Here’s a simple question about game theory.
Imagine that you think (a) that coherent credences need not satisfy countable additivity, and you think (b) that sometimes mixed strategies are optimal, and so we should consider all mixed strategies in deciding what an agent should do. I’m not particularly fond of either (a) or (b), but I know that I have readers who endorse each, and I suspect that I have readers who endorse the conjunction of the two.
Now imagine we’re trying to analyse a game where a player has a countable infinity of option in front of them. Should we take one of the player’s options to be the mixed strategy where the player has, for each option, probability 0 of taking that option? If so, then (a) how do we evaluate how good a strategy that is, and (b) are there any cases where this is the optimal strategy?
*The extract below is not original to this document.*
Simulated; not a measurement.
{"formula": "Ni3Zn2B", "space_group": "C2/m", "property": "optical response and colour of a metal", "method": {"name": "r²SCAN", "program": "dft", "known_error": "In our tests on 21 metals, its reflectance near 633 nm missed the measured one by 4 percentage points in the median, but by 19 to 28 in copper, TiN and AuAl₂, and in an earlier test by 38 in VN."}, "notes": ["The spectrum is that of independent particles, without local fields or spin–orbit coupling. The free electrons' damping isn't calculated, but taken as 0.1 eV. The transitions between bands are smeared by 0.1 eV, and their lifetimes, which would smooth peaks and dips, are left out.", "A reflectance is a flat surface's at normal incidence, and the colour is that of its mirror reflection in daylight. They and ε are means over polarisations. The film is free-standing and has that mean ε, and the sunlight is AM1.5G. The sphere is far smaller than the wavelength, and a value for a range is a mean over photon energy.", "The lowest plasmon is taken as the first energy at which ε₁ rises through zero with an ε₂ under 2, or under 5 if that zero is sharp. The strongest peak of energy loss can lie far higher. Over 8 eV ε₁ often grazes zero, so the plasmon can be many eV wide, and another zero could have counted. Its energy hasn't been tested against measurement."], "structure": {"cell": {"a": 16.756, "b": 2.606, "c": 6.128, "beta": 111.31}, "sites": [["Ni", "4i", 0.0793, 0, 0.1092], ["Ni", "4i", 0.1164, 0, 0.5608], ["Ni", "4i", 0.2402, 0, 0.32], ["Zn", "4i", 0.3247, 0, 0.0576], ["Zn", "4i", 0.4877, 0, 0.2797], ["B", "4i", 0.3468, 0, 0.6413]], "relaxed_in": "r²SCAN", "starting_structure": "a calculated one from the Open Quantum Materials Database"}, "values": {"unscreened_plasma_energy_of_free_electrons_eV": 5.03, "least_unscreened_plasma_energy_over_polarisations_eV": 4.27, "polarisation_of_plasmon_and_onset": "in the direction in which the crystal conducts best", "lowest_plasmon_eV": 14.62, "interband_onset_eV": null, "reflectance_percent": {"450 nm": 46, "550 nm": 51, "633 nm": 58, "650 nm": 58}, "permittivity_at_633_nm": {"ε1": -5.8, "ε2": 15}, "interband_ε2": {"0.5 eV": 72, "0.75 eV": 32, "1 eV": 24, "1.25 eV": 24, "1.5 eV": 21, "2 eV": 14, "3 eV": 10, "5 eV": 8.4}, "plasmonic_quality_−ε1/ε2_at_633_nm": 0.38, "colour_CIELAB": {"L*": 77, "a*": 3, "b*": 6, "C*": 7}, "sunlight_absorbed_by_an_opaque_piece_percent": 39, "daylight_through_a_10_nm_film_percent": 33, "width_of_hyperbolic_range_eV": 0.0, "absorption_of_a_small_sphere_in_water_um2_per_um3": {"400 to 700 nm": 20, "700 to 1350 nm": 5.9}, "mean_interband_ε2_from_800_to_2500_nm": 30}, "ground_state": {"method": "r²SCAN", "program": "dft", "energy_above_hull_meV_per_atom": 0, "magnetic_order": "none"}, "notes_on_the_results": {"notes": ["The free electrons' plasma energy is 5.03 eV (5.7 at 6° from c, 5.0 along b and 4.3 nearly perpendicular to the bc plane). The plasmon is given for light polarised in the direction in which the crystal conducts best. That polarisation's ε₁ first rises through zero at 3.82 eV, but with an ε₂ of 8.4 that is too damped to count as a plasmon. The lowest zero that is sharp, or has little loss, is the plasmon at 14.62 eV.", "For light polarised in the direction in which the crystal conducts best, the ε₂ of the transitions between bands is already over 1 at 0.3 eV, the lowest energy that is looked at, so no onset is given. A clear window, in which it stays under 1 just above the plasmon, is looked for only where the plasmon lies under 5 eV.", "At 633 nm, by axis, ε is −8.6 + 17i at 24° from c, −6.4 + 16i at 46° from a and −2.5 + 13i along b. Depending on the polarisation, the reflectance runs from 51 to 62%, a contrast of 12 points by the unrounded values.", "The absorption of a small sphere of it in water has no strong, clear peak between 0.5 and 5 eV, but rises to 50 μm² per μm³ by 5 eV. The sphere's plasmon needs ε₁ near −3.5 and a small ε₂.", "From 2.16 eV to 4.12 eV, ε₁ is negative for one polarisation and positive for another, and that is the widest of several such stretches. But to count as hyperbolic it has to be larger in size than ε₂ in both, and no such range is 0.05 eV wide. Within that stretch it comes nearest at 3.06 eV, where ε is −2.2 + 9.2i at 8° from c and 2.3 + 9.8i along b."]}, "run_times": {"this_property": ["r²SCAN single point with independent-particle optics (12 atoms, 560 k-points, 157 bands, k·p interpolation between the k-points): 72 s on 16 vCPUs (AMD EPYC)."]}}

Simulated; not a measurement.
{"formula": "CuC2N3", "space_group": "Cmcm", "property": "point defect", "of": {"defect": "O on N's site", "site": ["N", "8f", 0, 0.1197, 0.1059]}, "method": {"name": "r²SCAN+rVV10 supercell at one k-point, searched from several starting structures in PBEsol, corrected for its size, and set against HSE06's band edges", "program": "VASP 6.6.1, with our DFT code for the band edges and the permittivity, and pydefect 0.10.1 for the correction", "known_error": "Twenty donors' levels were 0.15 eV from measured ones on average, but the seven deeper than 0.1 eV were 0.4 off and the worst 1.4; formation energies were 0.5 eV off for Schottky and Frenkel pairs, nearly all in halides, and a like calculation of neutral oxygen vacancies was 0.8 eV off."}, "notes": ["Charges from +1 to −3 were calculated, in a supercell of 108 atoms whose images lie 10.1 Å apart. There, at one mean-value k-point, away from Γ, VASP relaxed 20 defect structures with PBEsol, and then, with r²SCAN+rVV10, the best at each charge that the defect held. A relaxation stops, often at its first step in the second functional, once it is predicted to gain under 4 meV more in the first or 8 meV in the second, and that gain is counted. One that runs out of steps may have up to 50 meV left. The size correction (after Kumagai and Oba) uses a static permittivity of 4.1 to 8.4 by axis. Of two sites it is on the one that is lowest at a charge of +1, by 1.36 eV in PBEsol. Its other charges were started only there, and on another site its levels may differ.", "Only the nearest neighbours are listed, so longer bonds may be left out.", "The remaining notes are on the crystal's structure and ground state.", "The gap in r²SCAN+rVV10 is typically 20 to 30% too narrow, by our tests."], "caution": "Some of these results are doubtful; see the notes after them.", "values": {"stable_charges": null, "transition_levels": null, "formation_energy_with_fermi_level_at_valence_band_top_eV": null, "formation_energy_with_fermi_level_in_mid_gap_eV": null}, "structure": {"cell": {"a": 3.37, "b": 5.791, "c": 15.611}, "sites": [["Cu", "4a", 0, 0, 0], ["C", "8f", 0, 0.1842, 0.1767], ["N", "4c", 0, 0.2846, 0.25], ["N", "8f", 0, 0.1197, 0.1059]], "relaxed_in": "r²SCAN+rVV10", "starting_structure": "a calculated one from the Materials Cloud three-dimensional crystals database, as copied in the data set Massive Atomic Diversity"}, "ground_state": {"method": "r²SCAN+rVV10", "program": "our DFT code", "energy_above_hull_meV_per_atom": 346, "magnetic_order": "none"}, "notes_on_the_results": {"notes": ["The band edges are HSE06's, by our DFT code, 3.4 eV apart. Aligned by the mean electrostatic potential, HSE06's valence-band top lies 0.74 eV below r²SCAN+rVV10's, and its conduction-band bottom 0.36 eV above r²SCAN+rVV10's, whose gap is 2.30 eV with the supercell's settings. Unless it is said below, a deep level stays put while those edges move, so its depth changes by that edge's shift.", "The defect's levels aren't settled, since at a charge of −1 a run didn't finish or didn't settle, and at a charge of −3 the whole cell rearranged. Started from the same rearrangement, the perfect supercell gains nothing that matters in PBEsol, so the rearrangement is the defect's own, and reaches too far for this cell.", "The study goes on without counting those runs of the defect, so none of the numbers below is settled. As the Fermi level rises through the gap, the defect's charge goes from +1 to 0, then −1. (+1/0) lies 0.76 eV above the valence-band top and 2.64 eV below the conduction-band bottom. (0/−1) lies 1.97 eV above the valence-band top and 1.43 eV below the conduction-band bottom. A missing state could only deepen the donor level.", "At a charge of +1, it has 1 C at 1.16 Å, where N had 1 C at 1.17 Å and 1 Cu at 1.79 Å (of which 1 Cu is now 2.66 Å away), and one Cu atom has moved 1.6 Å off its site. At a charge of 0, with one unpaired electron and 79% of the atoms' spin on two Cu and one N, it has 1 C at 1.27 Å and 1 Cu at 2.01 Å, where N had 1 C at 1.17 Å and 1 Cu at 1.79 Å, and lies 0.5 Å off the site, and one Cu atom has moved 1.2 Å away from the defect's site. At a charge of −1, it has 1 C at 1.26 Å, where N had 1 C at 1.17 Å and 1 Cu at 1.79 Å (of which 1 Cu is now 2.10 Å away), and lies 0.4 Å off the site, and 2 C atoms have moved 0.9 to 1.0 Å off their sites.", "Formation energy, not settled: 0.73 eV with the Fermi level in mid-gap (−0.03 eV at the valence-band top and −0.70 eV at the conduction-band bottom), with chemical potentials, counted from the elements at 0 K, of −2.08 eV for O and 0.00 eV for N, in equilibrium with elemental C and solid CO₂ from the Materials Project. By these energies the crystal can't form from N₂ at 1000 K and 1 bar (−1.03 eV for N), so, of the growths that its competing phases allow, the one that needs the least of that gas is taken, whether or not it is the best. Where the energy is below zero, the defect would form until it had moved the Fermi level. These energies put the crystal 322 meV per atom above its competing phases of other formulas, so it is taken as level with them, which narrows the chemical potentials' range or fixes them.", "At a charge of −1 the defect can capture a hole from the valence-band top, which frees 1.97 eV. Its luminescence isn't settled, since its levels aren't, so these numbers are only for information. The atoms then move, by 6.8 amu^½ Å in mass-weighted distance, and give 0.42 eV to phonons, so the emission peaks at 1.55 eV. Of that relaxation, 0.09 eV is the correction for the cell's size, mostly for the ions' polarisation beyond it. The motion and its forces are only those within the cell. By the forces that set off that motion, the phonons' mean energy is 78 meV, and so the Huang–Rhys factor is 5.4. That makes the band 0.42 eV wide at half its height in the cold, and 0.45 eV at 300 K. The two states' parabolas cross 1.4 eV up, which is the classical barrier to capture without light. Any error in HSE06's gap passes into these energies.", "At a charge of −1 and −3 at least one starting structure didn't settle, or rearranged the whole cell, and is left out.", "These further numbers aren't settled. Another state at a charge of −3 isn't counted, since the whole cell rearranged. If it is counted, then by r²SCAN+rVV10's own states, at +1, 0, −1, −2 and −3, the uncounted state at a charge of −3 misses being stable by 0.47 eV."]}, "run_times": {"this_property": ["Our DFT code, r²SCAN single point, 2 runs (12 atoms): 7 s (288 k-points) and 9 s (60 k-points) on 4 vCPUs.", "Our DFT code, r²SCAN single point with band energies, 3 runs (12 atoms): from 5 s (60 k-points, bands at 12 k-points) to 13 s (60 k-points, bands at 106 k-points) on 4 vCPUs (Intel Xeon 6975P-C), summing to 28 s.", "Our DFT code, HSE06 single point with band energies (12 atoms, 60 k-points, bands at 2 k-points): 10 min on 16 vCPUs (AMD EPYC).", "Our DFT code, r²SCAN DFPT Γ-point phonons, permittivity and Born charges with their ground state (12 atoms, 128 k-points, further k-points of its own for the field's response): 2.3 min on 4 vCPUs (Intel Xeon Platinum 8488C).", "pydefect, finite-size charge corrections, 23 runs: 2 s each on 4 vCPUs, summing to 46 s.", "Its runs, timed or not, include those on the perfect crystal, and any on an element, but not those behind its hull of competing phases."]}}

Here’s a more particular instance of this puzzle. Row and Column are playing a game of infinite matching pennies. Each player has to select a positive integer. Row wins if they select the same number, Column wins if they select a different number. I imagine that the opponent of countable additivity will want to say that the solution to the game is that both players play the strategy of selecting a random number, with each number having probability zero of being selected. But I don’t know how the opponent of countable additivity figures out what the expected return of this strategy (or any other infinitary strategy) is for each player, so I don’t know why they would think it is an equilibrium. So what should someone who believes (a) and (b) say about this game?